Book: When the Devil Dances by John Ringo

"Middle" book in a military science-fiction series

John Ringo
When the Devil Dances
Baen, 2003
ISBN: 0-7434=3602-4
ISBN-13: 978-0-7434-3602-1
678 pages

When the Devil Dances is the third book in John Ringo's four-book "Posleen War" series of military science-fiction novels. (My reviews of the first two are at: 1, 2.) Considerable spoilers for the first two novels follow.

When the Devil Dances has the burden of being the "middle" book of the series. In the first book we met the alien adversary, the Posleen, and in the second one they began to invade earth but were sometimes brought to a halt. Notably at the Potomac river by Michael O'Neal's few troops using armored combat suits supplied by friendly aliens. As this book begins, it's five years later and the only organized resistance to the Posleen is in central North America.
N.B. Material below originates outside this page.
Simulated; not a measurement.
{"formula": "ScNbO4", "space_group": "Pnc2", "property": "point defect", "of": {"defect": "Tb on Sc's site"}, "method": {"name": "r²SCAN supercell at one k-point, searched from several starting structures in PBEsol, corrected for its size, and set against HSE06's band edges, with the 4f electrons of Tb held in the core, as many as Tb³⁺ has", "program": "VASP 6.6.1, with our DFT code for the band edges and the permittivity, and pydefect 0.10.1 for the correction", "known_error": "This sort of defect wasn't checked systematically, but donors' levels deeper than 0.1 eV were 0.4 eV from measured ones on average, and anion vacancies' 0.6 eV; any level at which the 4f shell of Tb gains or loses an electron is missing, and so is any charge that needs one; formation energies were 0.5 eV off for Schottky and Frenkel pairs, nearly all in halides, and a like calculation of neutral oxygen vacancies was 0.8 eV off."}, "notes": ["Charges from +2 to −2 were calculated, in a supercell of 96 atoms whose images lie 11.2 Å apart. There, at one mean-value k-point, away from Γ, VASP relaxed 17 defect structures with PBEsol, and then, with r²SCAN, the best at each charge that the defect held. A relaxation stops, often at its first step in the second functional, once it is predicted to gain under 4 meV more in the first or 8 meV in the second, and that gain is counted. One that runs out of steps may have up to 50 meV left. The size correction (after Kumagai and Oba) uses a static permittivity of 18 to 29 by axis.", "The competing phases have Tb only as trivalent, so a real phase with another valence could raise the defect's least cost.", "The 4f electrons of Tb are held in the core, so any band edge, level or trapping that they would bring is left out.", "O₂ is taken as no richer than at 1000 K and 1 bar, and all else is at 0 K.", "An electron that might trap itself beside it wasn't sought. This Tb has no valence electron left to give once the defect's charge is 0, so at +2 the further holes are on the host's atoms. Only the nearest neighbours are listed, so longer bonds may be left out. In such a compound of Nb, HSE06's gap may be too wide as well as too narrow, and the levels' depths err with it. The edges' error also passes into the formation energies of charged states, and of those with a shallow or localised carrier.", "The remaining notes are on the crystal's structure and ground state.", "In a wide-gap oxide of Ti, V, Nb, Ta, Mo or W, the gap in r²SCAN is typically 0 to 15% below the measured edge of absorption, by our tests."], "caution": "Some of these results are doubtful; see the notes after them.", "structure": {"cell": {"a": 5.104, "b": 4.813, "c": 5.705}, "sites": [["Sc", "2a", 0, 0, 0], ["Nb", "2b", 0.5, 0, 0.3667], ["O", "4c", 0.189, 0.2115, 0.2853], ["O", "4c", 0.337, 0.7397, 0.5658]], "relaxed_in": "r²SCAN", "starting_structure": "a calculated one from the Alexandria database"}, "values": {"host_band_gap_eV": 4.92, "stable_charges": [0], "further_charges_may_be_stable": true, "transition_levels": [], "formation_energy_with_fermi_level_at_valence_band_top_eV": {"0": 0.8}, "formation_energy_with_fermi_level_in_mid_gap_eV": 0.8, "growth_for_these_energies": {"favours_the_defect": "most", "chemical_potentials_from_elements_at_0_K_eV": {"Tb": -4.68, "Sc": -3.9}, "in_equilibrium_with": ["solid TbNbO₄ from the Materials Project"]}}, "ground_state": {"method": "r²SCAN", "program": "our DFT code", "energy_above_hull_meV_per_atom": 14, "magnetic_order": "none"}, "notes_on_the_results": {"notes": ["Aligned by the mean electrostatic potential, HSE06's valence-band top lies 0.71 eV below r²SCAN's, and its conduction-band bottom 0.43 eV above r²SCAN's, whose gap is 3.78 eV with the supercell's settings. Unless it is said below, a deep level stays put while those edges move, so its depth changes by that edge's shift.", "The charges' crossing (+2/0) lies 0.47 eV above the valence-band top.", "At a charge of 0, it has 6 O at 2.17 to 2.31 Å, where Sc had 6 O at 2.09 to 2.15 Å. At a charge of +2, it has 6 O at 2.10 to 2.45 Å, where Sc had 6 O at 2.09 to 2.15 Å, and lies 0.3 Å off the site, and one O atom has moved 1.1 Å off its site, and two O have formed a bond of 1.49 Å. At a charge of +1 the defect has the localised hole. 74% of its orbital is on one O. The O's bond to Nb, of 1.95 Å, lengthens by 0.20 Å, its bond to Sc, of 2.07 Å, lengthens by 0.10 Å, and its bond to Tb, of 2.31 Å, lengthens by 0.08 Å.", "The following capture's numbers are only for information, and aren't settled, since the energy of one of its two charges isn't. At a charge of +1 the defect can capture an electron from the conduction-band bottom, which frees 4.29 eV. The atoms then move, by 2.6 amu^½ Å in mass-weighted distance, and give 1.17 eV to phonons, so the emission peaks at 3.12 eV. Of that relaxation, 0.28 eV is the correction for the cell's size, mostly for the ions' polarisation beyond it. The motion and its forces are only those within the cell. By the forces that set off that motion, the phonons' mean energy is 54 meV, and so the Huang–Rhys factor is 22. That makes the band 0.59 eV wide at half its height in the cold, and 0.67 eV at 300 K. The two states' parabolas cross 2.1 eV up, which is the classical barrier to capture without light. Any error in HSE06's gap passes into these energies.", "A hole traps itself beside it by 0.63 eV, and in the perfect crystal by 0.66 eV, so the defect hardly binds it, and the energy and levels at a charge of +1 aren't counted. Whether a charge more positive than 0 is stable isn't known, since that turns on an energy that this method can't give.", "These numbers aren't settled, and are only for information. With the Fermi level at the valence-band top, the formation energy came out at −0.15 eV at a charge of +2 and 0.17 eV at +1. A localised carrier's energy is from an orbital of the distorted cell without it, and moves with its band edge from r²SCAN to HSE06. Counted from the valence-band top, the runs put the level (+2/+1) at 0.32 eV and the level (+1/0) at 0.63 eV.", "The remaining notes are on the crystal's structure and ground state.", "The crystal lies 14 meV per atom above another structure of this formula, one from the Materials Project in space group P2/c."]}, "run_times": {"this_property": ["Our DFT code, r²SCAN single point (12 atoms, 72 k-points): 8 s on 4 vCPUs (AMD EPYC).", "Our DFT code, HSE06 single point with band energies (12 atoms, 36 k-points, bands at 2 k-points): 35 s on 16 vCPUs (AMD EPYC).", "Our DFT code, r²SCAN single point with band energies (12 atoms, 128 k-points, bands at 4 k-points): 10 s on 4 vCPUs (AMD EPYC).", "Our DFT code, r²SCAN DFPT Γ-point phonons, permittivity and Born charges with their ground state (12 atoms, 72 k-points, further k-points of its own for the field's response): 21 s on 16 vCPUs (AMD EPYC).", "pydefect, finite-size charge corrections, 19 runs: 2 to 7 s each on 4 vCPUs (AMD EPYC), summing to 57 s.", "Its runs, timed or not, include those on the perfect crystal, and any on an element, but not those behind its hull of competing phases."]}}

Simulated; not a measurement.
{"formula": "NaBaPt2Pb4", "space_group": "Amm2", "property": "relaxed structure and formation energy", "method": {"name": "r²SCAN", "program": "dft", "known_error": "On alloys and other crystals with few anions or none in our tests, it missed measured formation enthalpies by 0.05 eV per atom and volumes by 1.5% on average. Its competing phases and elements may have used any of our builds. Put on one zero, their energies agreed within 0.13 meV per atom in nine of ten, but about one magnetic run in fifty ended in another state."}, "notes": ["A learned potential took the relaxation's first steps, and DFT finished it. No distortion of lower symmetry was looked for, except any that an order of spins or orbitals brings, so the crystal may be unstable against one.", "The values with spin–orbit coupling rest on a further run, with no atom moved. All the others leave it out. In our tests on four compounds of Pb, formation energies lay 0.12 eV per atom below measured enthalpies on average without the coupling, and 0.03 below with it.", "The hull is built from a list of measured and predicted phases of these elements, in the same method. Most of those were relaxed by a learned potential and then loosely by DFT, which in a few left the potential's cell as it was.", "In our tests the cohesive energies of 22 transition metals missed by 0.4 eV per atom on average, and a compound carries its elements' errors in proportion.", "Without spin–orbit coupling, which lowers free atoms of Tl, Pb, Bi and Po, the cohesive energy is too high.", "The states at the Fermi level are averaged over about 0.1 eV.", "A label such as Pt1 counts that element's sites, in the structure's order.", "The formation energy is relative to bcc Na, bcc Ba, fcc Pt and fcc Pb.", "Our list of phases has no other structure of this formula, so none was compared."], "structure": {"cell": {"a": 8.02, "b": 4.563, "c": 11.863}, "sites": [["Na", "2a", 0, 0, 0], ["Ba", "2b", 0.5, 0, 0.1228], ["Pt", "2a", 0, 0, 0.2714], ["Pt", "2b", 0.5, 0, 0.8492], ["Pb", "4c", 0.1964, 0, 0.7142], ["Pb", "4c", 0.2897, 0, 0.4142]], "relaxed_in": "r²SCAN", "before_relaxation": {"source": "a calculated one from the Open Quantum Materials Database", "space_group": "Amm2", "cell": {"a": 8.242, "b": 4.609, "c": 11.768}, "sites": [["Na", "2a", 0, 0, 0], ["Ba", "2b", 0.5, 0, 0.1292], ["Pt", "2a", 0, 0, 0.2771], ["Pt", "2b", 0.5, 0, 0.8516], ["Pb", "4c", 0.1947, 0, 0.716], ["Pb", "4c", 0.2903, 0, 0.4196]]}}, "values": {"formation_energy_eV_per_atom": -0.507, "energy_above_hull_meV_per_atom": 2, "cohesive_energy_eV_per_atom": 3.72, "band_gap_eV": 0.0, "states_at_fermi_level_per_eV_per_atom": 0.33, "unenhanced_sommerfeld_coefficient_mJ_per_K2_per_mol_of_atoms": 0.77, "density_g_per_cm3": 10.55, "volume_Å3_per_atom": 27.14, "magnetic_order": "none", "formation_energy_with_spin_orbit_eV_per_atom": -0.475, "band_gap_with_spin_orbit_eV": 0.0, "states_at_fermi_level_with_spin_orbit_per_eV_per_atom": 0.36, "dimensions_of_bonding": 3, "is_polar": true, "nearest_neighbours_Å": {"Pt–Pb": 2.85, "Na–Pt": 3.22, "Ba–Pt": 3.25}, "neighbours": {"Na": "3 Pt (1 at 3.22 and 2 at 3.54 Å) and 10 Pb (4 at 3.41, 2 at 3.74 and 4 at 3.76 Å)", "Ba": "3 Pt (1 at 3.25 and 2 at 3.52 Å) and 10 Pb (4 at 3.51, 4 at 3.76 and 2 at 3.85 Å)", "Pt1": "6 Pb (4 at 2.85 and 2 at 2.88 Å) and 3 Na (1 at 3.22 and 2 at 3.54 Å)", "Pt2": "6 Pb (2 at 2.91 and 4 at 2.94 Å) and 3 Ba (1 at 3.25 and 2 at 3.52 Å)", "Pb1": "3 Pt (2 at 2.85 and 1 at 2.91 Å), 4 Pb (1 at 3.15, 2 at 3.38 and 1 at 3.64 Å), 2 Ba at 3.51 Å and 3 Na (1 at 3.74 and 2 at 3.76 Å)", "Pb2": "3 Pt (1 at 2.88 and 2 at 2.94 Å), 4 Pb (1 at 3.37, 2 at 3.38 and 1 at 3.64 Å), 2 Na at 3.41 Å and 3 Ba (2 at 3.76 and 1 at 3.85 Å)"}, "lowest_mixture_of_other_formulas": [{"formula": "BaPtPb2", "space_group": "Cmcm", "share_of_atoms": 0.5, "formation_energy_eV_per_atom": -0.67, "structure_is_from": "OQMD"}, {"formula": "NaPtPb2", "space_group": "Cmcm", "share_of_atoms": 0.5, "formation_energy_eV_per_atom": -0.347, "structure_is_from": "OQMD"}], "energy_above_that_mixture_meV_per_atom": 2}, "notes_on_the_results": {"notes": ["No moments survive from a start with parallel spins."]}, "run_times": {"relaxation_and_ground_state": ["The learned potential PET-MAD, first guess at the structure, which DFT may not use (8 atoms): 17 s on 4 vCPUs (AMD EPYC).", "r²SCAN single point, 4 runs (8 atoms): from 18 s (162 k-points, light settings) to 51 s (480 k-points) on 4 vCPUs (Intel Xeon), summing to 2.1 min.", "r²SCAN relaxation, 2 runs (8 atoms): 27 s (480 k-points, 4 steps) and 43 s (240 k-points, 7 steps) on 16 vCPUs (Intel Xeon).", "r²SCAN single point with band energies (8 atoms, 240 k-points, bands at 172 k-points): 30 s on 16 vCPUs (Intel Xeon).", "r²SCAN single point with density of states (8 atoms, 96 k-points, 768-point k-mesh for the density of states): 16 s on 16 vCPUs (Intel Xeon).", "r²SCAN+SOC single point with density of states (8 atoms, 96 k-points, 768-point k-mesh for the density of states): 65 s on 16 vCPUs (Intel Xeon).", "Together these used 58 vCPU-minutes."]}}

The Posleen can't cross mountains well and human defenses have held them west of the Rockies and east of the Allegheny/Appalachian mountains. Michael O'Neal is now a major and he and his ACS troops are pretty mentally worn out and badly diminished in numbers from having to turn back incursions that the Posleen occasionally make up even well-defended valleys. (High-tech resupply from offworld is almost non-existent.)

Worse, some among the Posleen have been learning from human strategy and tactics. They're no longer relying solely on superior numbers. And, of course, eventually one of those clever groups starts a very big incursion. And the book ends before the battle is over. As I said, it's the "middle" book and so things get as bad as possible consistent with there still being a ray of hope.

Still, there are some compensations. Such as an absurdly huge tank that's called Bun-Bun and a soldier who was nearly miraculously healed by aliens and is now something of a composite. Both of which come in handy. We also get to see some things from the point of view of the adversary and that always makes a book a bit more interesting.

There are certain things about the book that don't quite exactly make sense. Such as why the Posleen don't attack from the south. But I have said before that Mr Ringo's military thrillers are generally somewhat improbable even by the rather relaxed standards of the genre. And nevertheless I keep reading them. In this case, there's less payoff in terms of thrilling battles, but I imagine that that's being saved up for the last book.